Remember that evidence best employed to support your paragraph’s main claim not introduce it. Body-level supportive paragraphs in final drafts (and portfolio revisions) need to start with their ideas not arrive at them. Don’t let the paragraph become a record of your figuring out your supportive logic.
 
How have you integrated your quoted material? Paraphrase? Direct quote? Have your formatted it correctly? Does your analysis/warrant claim treat the entirety of the quoted material? IOW, do you have something to say about all the cited material? If not, streamline. 
Have you missed any opportunities for a direct quote? Have you set the reader up to expect a direct reference to the text and then not delivered? In general, everyone should look for places to add additional intertextual support.  
Surface Level: 
Do your sentences suffer from vague pronouns? Too many commas? Does your sentence structure rely too heavily on apposition. Read your prose aloud to catch overly convoluted or vague formulations. 
Are the transitions between your sentences built out of words or punctuation? Avoid semi-colons or hyphens. 

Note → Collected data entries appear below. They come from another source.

Computed values

GGA-PBEsol predicts that NaO₂Sc in C2/m, monoclinic (at the lattice parameters of NaVO₂) has a mean distance to the nearest neighbour of 2.105 Å and a mean distance from the Sc site to its 6 nearest neighbours of 2.049 Å.

PBEsol0 gives Al2GeSiO7 in Cm a calculated band gap of 5.99 eV.

PBEsol+D3 gives K2Mg2SbBi in P4mm an energy of formation of -0.57 eV/atom.

DFT-LDA gives KO₂Sc in R-3m, rhombohedral (ε_[1-100] = +1.5%, uniaxial) an energy relative to the unstrained cell of 1.980 meV/atom and a uniaxial stress, positive in tension of 3.262 GPa.

GGA-PBE predicts that Ni₄Pd₃ in R-3m, rhombohedral (AFM, alternating (11-20) planes) has a volume of 13.0 Å³/atom.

Does your sentence have an “,-ing” transition in the middle of it? If so, is this transition functioning properly or does it result in a dangling participle? For example: 
Donald Bar makes the astute claim that SES is a driving factor in health care disparities, resulting in the ongoing marginalization of those unfortunate enough to get sick while impoverished. 
Finally: Anything else you can think of? What are some of your own priorities going into the revision portion of the final portfolio project?